WHAT NEEDS TO BE DONE:
The line with "Zn2SSe(11-20) (R3m) (film", the line with "Within PW91, a", and all lines between them in the material below: return these exactly, and no others.

_____

Task: estimate the PBEsol result for ZrTi2SiO8 (Cmmm).
Answer: computed smallest direct gap 1.826 eV

Task: estimate the AM05 result for PbF4 (I41/amd).
Answer: computed smallest direct gap 1.719 eV

Q: What does WC give for Cs2TeCl4I2 (I4/mmm) (at p = 4.5 GPa)?
A: The computed smallest direct gap is 1.681 eV.

Task: estimate the HSE06 result for GeSi4C4Sn (I-4) (uniaxial strain ε = +1.5% along [001]).
Answer: computed smallest direct gap 1.784 eV

Q: What does PBE0-1/3+SOC give for Ag3Tl2BiO6 (C2/m) (under biaxial strain of +1.6% in the (100) plane)?
A: The computed smallest direct gap is 3.686 eV, the energy relative to the unstrained cell is 2.854 meV/atom and the mean in-plane stress, positive in tension is 1.729 GPa.

Task: estimate the DD-RSH-CAM result for ScIn2N3 (P3m1) (under biaxial strain of -1% in the (0001) plane).
Answer: computed smallest direct gap 1.630 eV

Task: estimate the HSE06 result for CaGeO3 (R-3).
Answer: computed smallest direct gap 6.203 eV

Task: estimate the BEEF-vdW result for TlBiTe2 (R3m).
Answer: computed smallest direct gap 0.713 eV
First-principles data

The (001) surface of GeSiO4 (P21) (7.1 Å film) was studied in PBE, where its EA equals 5.35 eV.
Within SCAN, the (10-10) surface of wurtzite AlSb (P63mc) (15.1 Å film) is found to have an EA of 3.85 eV. Experimentally, AlSb (zincblende, F-43m) has an electron affinity of 3.6 eV (300 K).
Within PBE0@PBE, a (0001)-oriented film of SiO2 (approximately 7 Å thick, with Se on the outermost O sites) is found to have an EA of 3.31 eV.
A (1 1 0)-oriented surface of InSb (indium antimonide) (film thickness 4.7 Å) was studied in revPBE, where its EA equals 3.62 eV. Measurements on the (110) surface of InSb (F-43m) find an electron affinity of 4.59 eV (single crystal, (110) face, photoelectric threshold minus gap).
Within AM05, a (10-10)-oriented surface of CrF3 (chromium fluoride) (R-3c) (film thickness 7.1 Å) is found to have an EA of 5.86 eV.
A two-dimensional structure of SbOBr (P4/nmm) (2 monolayers) was studied in HSE06, where its EA equals 4.86 eV.
Within rev-vdW-DF2, a sheet of MnBi2S4 (R-3m) (1 layer) is found to have an EA of 4.86 eV.
Within rev-vdW-DF2, a sheet of HSnPO3 (Cc) (1 layer) is found to have an EA of 2.27 eV.
fluorite-type SrF2(1 1 1) (film thickness 6.8 Å) was studied in PBEsol+D3(BJ), where its EA equals 1.42 eV.
The (110) surface of zinc-blende ZnSe (F-43m) (10.0 Å film) was studied in PBEsol, where its EA equals 3.88 eV. When it is measured, the electron affinity is 4.12 eV ((110) face, photoemission ionisation energy minus band gap).
Zn2SSe(11-20) (R3m) (film thickness 5.8 Å) was studied in LDA, where its EA equals 3.79 eV.
Within AM05, GaAl4P4As(11-20) (R3m) (film thickness 7.8 Å) is found to have an EA of 4.08 eV.
Within r2SCAN+D4, a two-dimensional structure of BiSb3Se3Te3 (remark: doubtful) is found to have an EA of 4.19 eV.
Within LDA, Ga2AlAs2Sb(11-20) (P3m1) (film thickness 10.3 Å) is found to have an EA of 4.45 eV.
Within r2SCAN, a (0 1 0)-oriented surface of In4AlSb5 (indium aluminum antimonide) (Cm) (film thickness 4.6 Å) is found to have an EA of 3.68 eV.
Within PW91, a (1 1 0)-oriented surface of CdZnTe2 (cadmium zinc telluride) (I-42d) (film thickness 6.7 Å) is found to have an EA of 3.63 eV.
A (1 0 0)-oriented surface of LiBaGaP2 (lithium barium gallium phosphide) (I-4m2) (film thickness 7.9 Å) was studied in PBE+D3, where its EA equals 3.83 eV.
Within rev-vdW-DF2, a sheet of H4CdZnO4 (P2/m) (2 layers) is found to have an EA of 2.30 eV.
Within PBE, In2PSb(11-20) (R3m) (film thickness 4.4 Å) is found to have an EA of 3.33 eV.
Within r2SCAN, a two-dimensional structure of Sn2Pt2Se7S (remark: doubtful) is found to have an EA of 4.75 eV.
A (11-20)-oriented film of InGaPAs (ca. 8 Å thick, in the ordered crystal's own setting, outermost As sites occupied by Sb) was studied in PBEsol, where its EA equals 3.78 eV.
Within rVV10, a two-dimensional structure of Sn2Pt2S3Se5 (Pm) (layer number N = 1) (remark: doubtful) is found to have an EA of 4.68 eV.
Within PBEsol, the (0001) surface of A-type Y2O3 (P-3m1) (5.8 Å film) is found to have an EA of 2.49 eV. Measurements on Y2O3 (Ia-3) find an electron affinity of 1.84 eV.
Within PBE, Ge3SSeTe(0 1 0) (Cm) (film thickness 4.0 Å) is found to have an EA of 4.08 eV.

{"compound": "AlN(0001) with 3/4 ML NH2 and 1/4 ML NH3 on the top-layer Al atoms", "system": "acetic acid adsorbed, 1.00 nm² cell, gas at 10 Pa", "method": "transition-state theory on optB88-vdW//r²SCAN+rVV10", "remark": "not checked against measurements; the polar slab has an unscreened field", "log10 of the equilibrium fractional coverage by the intact molecule, ignoring reactions (250 °C)": -6.9}
{"compound": "a rearranged form of amorphous SiO2 with free OH, after adsorbing 4.1 HCl per nm²", "system": "1.45 nm² cell", "method": "rev-vdW-DF2//r²SCAN+rVV10", "remark": "a rebuilt layer, which a real surface needn't reach; one patch of a glass that a learned potential made", "shift of the vacuum level from the unmodified surface (against the potential deep in the slab) [eV]": 0.21}
{"compound": "Si0.5Ge0.5(100)-(2×1) with one F per dimer atom", "system": "etch step (*Ge)(*GeF)(*Si)SiF + HF(g) → (*Ge)(*Si)SiF2 + *GeHF (HF breaking the Si-Ge dimer bond), at a site where one Si atom starts bonded to F at 1.59, Si at 2.36, Ge at 2.39, Ge at 2.47 Å, 1.22 nm² cell", "method": "ωB97M-V//r²SCAN+rVV10", "remark": "not checked against measurements; one random arrangement of the alloy", "adsorption energy before reaction (negative if bound) [eV]": -0.47, "reaction energy (from the separated reactants to the product) [eV]": -1.86}
{"compound": "InGaZnO4 in the amorphous state", "system": "O atom (bonded to 4 In; 3.88 Å from the defect) at interstitial H (charge -1; as a hydroxyl; nearest metals Ga at 2.5 Å, In at 2.6 Å, Zn at 2.8 Å, Zn at 2.9 Å and In at 3.1 Å)", "method": "r²SCAN", "remark": "such values missed their lab check; a learned potential made the glass; it may ionize in a larger cell; metals trap two of the electrons, and in HSE06 such forms are almost never as stable as charge +1", "quadrupole coupling C_Q of ¹⁷O [MHz]": 2.41, "field-gradient asymmetry η": 0.71}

Calculated properties

compound & symmetry & system & experimental value & functional & remark & result \\
\hline
CuPt-ordered In2AsSb & - & 6 GPa & InAs0.50Sb0.50 (alloy, zinc blende, F-43m): band gap 0.11 eV (film, 5 K, magneto-infrared transmission) & PBEsol & - & theoretical band gap 0.00 eV \\
Co3Ru4Cu5 & No. 156 & - & - & r²SCAN & - & transverse wave speed cT in a polycrystalline solid 3.090 km s⁻¹; Debye characteristic temperature from elastic data 445.1 K \\
Sr2CuO2I & No. 166 & - & - & SevenNet-l3i5 (machine-learned potential) & - & compression modulus 46 GPa \\
cubic perovskite PbZrO3 & - & - & - & LDA (VWN) & - & theoretical band gap 2.29 eV \\
CsRbK2Ca4Bi4 & No. 107 & keeping the CsRbK2Ca4Sb4 lattice & - & r²SCAN & - & theoretical band gap 1.50 eV \\
SrLaN & No. 129 & - & - & SCAN & doubtful: it includes the strain energy of another functional's geometry & enthalpy of formation -0.89 eV/atom \\
Pd5Au2Cu & I4/mmm & - & - & r²SCAN & - & theoretical band gap 0.00 eV \\
wurtzite-stannite Cu2HgGeS4 & No. 31 & 4 GPa & Cu2HgGeS4 (I-42m) at ambient pressure: volume 19.84 Å³/atom (diffraction) & HSE06 & - & atomic volume 19.2 Å^3/atom \\
Ca2ZnSO6 & No. 148 & - & - & PBEsol & - & hole effective mass mh* harmonically averaged over directions 1.891 mₑ \\
BaPt2P & No. 141 & - & - & r²SCAN & - & enthalpy of formation -1.05 eV/atom \\
Ag3HfF7 & Cm & - & - & mBJ & - & CBM effective mass 0.85 mₑ \\
In2Ga3As3Sb2 & No. 160 & uniaxial strain ∥ [0001]: +1.5%, transverse dimensions constant & - & PET-OMat-S+D3(BJ) (machine-learned potential) & - & elastic strain energy 2.013 meV atom⁻¹; σ_uniaxial (tensile > 0) 1.527 GPa \\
With r²SCAN, we obtain for the (10-1) surface plane of Ag8 In3 (P2<sub>1</sub>/m) a surface energy of 0.77 J/m2.
With r²SCAN, we obtain for the (10-1) surface of RhSi29N40 (Pm) (remark: may be polar) a surface energy of 2.41 J/m2.
With r2SCAN+rVV10, we obtain for the (010) surface plane of Sb1 Sc1 Zr2 (Cmcm) a surface energy of 1.07 J/m2.
Calculations on the (105) surface plane of Hf4 N5 Sc1 (Immm) with r²SCAN yield a surface energy of 1.66 J/m2.
With r²SCAN, we obtain for the (112) surface plane of Al4 Nb2 Sc1 (I4/mmm) a surface energy of 1.85 J/m2.
Calculations on the (010) surface plane of Se2 Te1 Zn3 (Cc) with r2SCAN+rVV10 yield a surface energy of 0.47 J/m2.
With r2SCAN+rVV10, we obtain for the (112) surface plane of Al1 Th2 (I4/mcm) a surface energy of 1.50 J/m2.
Calculations on the (213) surface plane of Ge10 Sc11 (I4/mmm) with r²SCAN yield a surface energy of 1.30 J/m2.
With r²SCAN, we obtain for the (321) surface plane of CuAl2-type Mo<sub>2</sub>B a surface energy of 3.27 J/m2.
With r2SCAN+rVV10, we obtain for the (20-1) surface of TiTaMo (C2/m) a surface energy of 2.74 J/m2.
With r²SCAN, we obtain for the (10-10) surface plane of Al2 C2 Hf3 Ta1 (P3m1) a surface energy of 2.02 J/m2.
With r²SCAN, we obtain for the (10-10) surface plane of In3 Rh2 Ti3 (P-62m) a surface energy of 1.49 J/m2.
With r²SCAN, we obtain for the (11-20) surface plane of B1 Ge3 Hf5 (P6<sub>3</sub>/mcm) a surface energy of 1.95 J/m2.
With r²SCAN, we obtain for the (11-23) surface plane of C1 Hf6 N1 (P-31c) a surface energy of 2.22 J/m2.
Calculations on the (110) surface plane of CsCl-type YCu with r²SCAN yield a surface energy of 1.16 J/m2.
Calculations on the (130) surface of Sc4TeS2 (Cmcm) with r2SCAN+rVV10 yield a surface energy of 0.88 J/m2.
With r2SCAN+rVV10, we obtain for the (012) surface plane of β-K2SO4-type Rb<sub>2</sub>MoO<sub>4</sub> a surface energy of 0.39 J/m2.
With r²SCAN, we obtain for the (110) surface plane of Au1 In1 Zr6 (Pm-3) a surface energy of 1.94 J/m2.
Calculations on the (010) surface plane of ordered Mg<sub>0.4</sub>Cd<sub>0.6</sub>Se (Cmc2<sub>1</sub>) with r²SCAN yield a surface energy of 0.39 J/m2.
Calculations on the (0001) surface plane of Pt2 Y1 Zn3 (P6/mmm) with r²SCAN yield a surface energy of 1.50 J/m2.
With r2SCAN+rVV10, we obtain for the (101) surface plane of Cd1 Se3 Zn2 (Cc) a surface energy of 0.52 J/m2.
Calculations on the (102) surface of Ti4Ta2Nb5 (P-1) with r²SCAN yield a surface energy of 2.14 J/m2.
With r²SCAN, we obtain for the (20-21) surface plane of Ge1 Ni3 Ta2 (P6<sub>3</sub>/mmc) a surface energy of 2.50 J/m2.
Calculations on the (101) surface of Cu16MgZn7Ge8S32 (P-42m) with r²SCAN yield a surface energy of 0.57 J/m2.
Calculations on the (10-11) surface plane of N1 O1 Ti3 (R3c) with r²SCAN yield a surface energy of 2.23 J/m2.
With r2SCAN+rVV10, we obtain for the (010) surface plane of Cs2 O4 Ru1 (Pnma) a surface energy of 0.33 J/m2.
Calculations on the (20-1) surface plane of Cr1 Mn1 Zr1 (Pm) with r²SCAN yield a surface energy of 2.02 J/m2.
Calculations on the (001) surface plane of C3 Ta2 V2 (C2/m) with r²SCAN yield a surface energy of 2.41 J/m2.
Calculations on the (001) surface plane of Ge1 Hf1 Ti2 (Cmcm) with r2SCAN+rVV10 yield a surface energy of 2.33 J/m2.
With r²SCAN, we obtain for the (101) surface plane of orthorhombic PtSi (Pnma) a surface energy of 1.40 J/m2.
Calculations on the (112) surface of NiRhAs (Pnma) (no spin) with r²SCAN yield a surface energy of 1.36 J/m2.
With r²SCAN, we obtain for the (015) surface plane of Hf1 Rh6 Y5 (Immm) a surface energy of 1.44 J/m2.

First-principles data

Hf3Ti4N7 in R-3m, H substituting for N (site 4 of 4), 4.76% H / r²SCAN-L / N(E) within ~0.4 eV of E$_{F}$: 0.380 states/eV per atom
TaTi$_{3}$V$_{6}$W$_{2}$ in R3m, no. 160 / r²SCAN+SOC (remark: doubtful: it includes the strain energy of another functional's geometry) / ΔH$_{f}$: 0.00 eV per atom
In$_{3}$AlP$_{2}$As$_{2}$ in Amm2, no. 38, Sn-on-In substitution (SnIn) (site 2 of 2), 1 in every 12 substituted / vdW-DF3-opt2 (remark: doubtful: it includes the strain energy of another functional's geometry) / substitution energy: 0.84 eV
KNaIn2I4 in P2/m / B3PW91 / theoretical max. energy gap near E$_{F}$: 3.391 eV / theoretical E$_{gap}$ (HOMO-LUMO): 3.391 eV
HfZrSn in P-62m, (10-10) surface, 20.0 Å film / DFT (r2SCAN) / specific surface energy: 1.91 J/m^2
AlB2-type zirconium boride in P6/mmm, no. 191 / MS1 / N(E) within ~0.4 eV of E$_{F}$: 0.102 states/eV per atom
Ta2Cr2O11 in R-3m, sheet, 1 layer / HSE06+D3 / effective mass of electrons: 0.72 m₀
dimanganese nitride in P$\bar{3}$1m, no. 162, O-on-N substitution (ON) (site 1 of 2), 1 in every 9 substituted / DFT (r2SCAN) / substitution energy: -0.69 eV
SrCuZnGe$_{2}$, (100)-oriented film, ca. 9 Å thick, in the ordered crystal's own setting / hybrid DFT (HSE06) / N(E) within ~0.2 eV of E$_{F}$: 0.348 states/eV per atom
BaCuBiAs in P4/nmm, no. 129 / DFT (PBEsol) / theoretical bandgap: 0.00 eV
FeIr$_{4}$Co$_{3}$ in I4/mmm, no. 139, neutral Fe-on-Ir antisite defect (FeIr), 32-atom supercell / DFT (r2SCAN) / N(E) within ~0.4 eV of E$_{F}$: 1.114 states/eV per atom / spin polarization ratio near the Fermi energy: -13.16 % / maximum local spin moment: 3.166 Bohr magnetons
Nb$_{2}$WMo$_{8}$ in C2/m, no. 12 / rev-vdW-DF2 / N(E) within ~0.4 eV of E$_{F}$: 0.546 states/eV per atom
Task: estimate the LC-ωPBE result for K$_4$Ge(P$_2$S$_6$)$_2$ in No. 15 (on the r2SCAN+rVV10 structure).
Answer: theoretical band gap 8.2 eV
In the lab, K4Ge(P2S6)2 (monoclinic) shows a band gap of 3.0 eV (single crystal).

Q: What does DD-r2SCANH with spin-orbit coupling give for vacancy-ordered double perovskite Rb2TeBr6 in Fm-3m (on the r2SCAN+rVV10 structure)?
A: The theoretical band gap is 3.1 eV.
When it is measured, the optical gap is 2.0 eV (300 K, diffuse reflectance).

Q: What does BLYP give for alpha-zinc phosphide in No. 137?
A: The theoretical band gap is 0.4 eV.
Measurements on it find a band gap of 1.5 eV (tetragonal, direct).

Q: What does B3LYP give for Cs2ZnGe3Te8 in P212121 (remark: it relaxed far from the starting structure)?
A: The theoretical band gap is 1.8 eV.
When Cs2ZnGe3Te8 (P212121) is measured, the band gap is 1.07 eV (orthorhombic).

Q: What does HSE06 give for barite-type barium chromate?
A: The theoretical band gap is 4.5 eV.
In the lab, it shows a band gap of 2.63 eV (powder, UV-visible diffuse reflectance).

Task: estimate the HSE06 result for CaC$_2$ (calcium carbide) in No. 139.
Answer: theoretical band gap 2.7 eV

Q: What does G0W0@r2SCAN give for olivine-type Mg$_2$GeSe$_4$ (on the r2SCAN structure)?
A: The theoretical band gap is 3.1 eV.
In the lab, it shows a band gap of 2.02 eV (orthorhombic, single crystal).

Q: What does mTASK give for stephanite (Ag$_5$SbS$_4$) (on the r2SCAN structure)?
A: The theoretical band gap is 1.6 eV.
Experiment gives it a band gap of 1.62 eV (stephanite, powder, diffuse reflectance spectroscopy).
Ag3(NO3)2(N3) in Cmc21, orthorhombic was studied in DFT-r2SCAN (remark: signs depend on the cell's orientation), where its piezo constant e15 equals 0.42 C m⁻², its piezo constant e24 equals -0.23 C m⁻², its piezo constant e31 equals 0.35 C m⁻², its piezo constant e32 equals -0.23 C m⁻² and its piezo constant e33 equals 0.12 C m⁻².
Bi12SiO20 in I23 was studied in DFT-r2SCAN (remark: signs depend on the cell's orientation), where its piezo constant e14 equals 1.37 C m⁻². When Bi12SiO20 (I23) is measured, the piezoelectric coefficient e14 is 1 C/m² (cubic, single crystal).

Simulation summary

Al6ZrSc2 (P6/mmm), Ti_Zr defect, 1 out of 6 by r²SCAN → density of states within about 0.4 eV of the Fermi energy 0.362 states/eV per atom
BaPo (Fm-3m), (110) surface, 7.5 Å film by SCAN+rVV10 → IP 3.68 eV
TiBa2Se4, thin film exposing the (100) face, thickness: approx. 7 Å, indexing: ordered cell, substitution: S for outermost Se by HISS → computed band gap 0.79 eV
Y4LaP5 (Immm), (100) surface plane, slab thickness = 8.0 Å by r²SCAN → electron affinity χ 3.59 eV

_____

TASK RESULT:
Zn2SSe(11-20) (R3m) (film thickness 5.8 Å) was studied in LDA, where its EA equals 3.79 eV.
Within AM05, GaAl4P4As(11-20) (R3m) (film thickness 7.8 Å) is found to have an EA of 4.08 eV.
Within r2SCAN+D4, a two-dimensional structure of BiSb3Se3Te3 (remark: doubtful) is found to have an EA of 4.19 eV.
Within LDA, Ga2AlAs2Sb(11-20) (P3m1) (film thickness 10.3 Å) is found to have an EA of 4.45 eV.
Within r2SCAN, a (0 1 0)-oriented surface of In4AlSb5 (indium aluminum antimonide) (Cm) (film thickness 4.6 Å) is found to have an EA of 3.68 eV.
Within PW91, a (1 1 0)-oriented surface of CdZnTe2 (cadmium zinc telluride) (I-42d) (film thickness 6.7 Å) is found to have an EA of 3.63 eV.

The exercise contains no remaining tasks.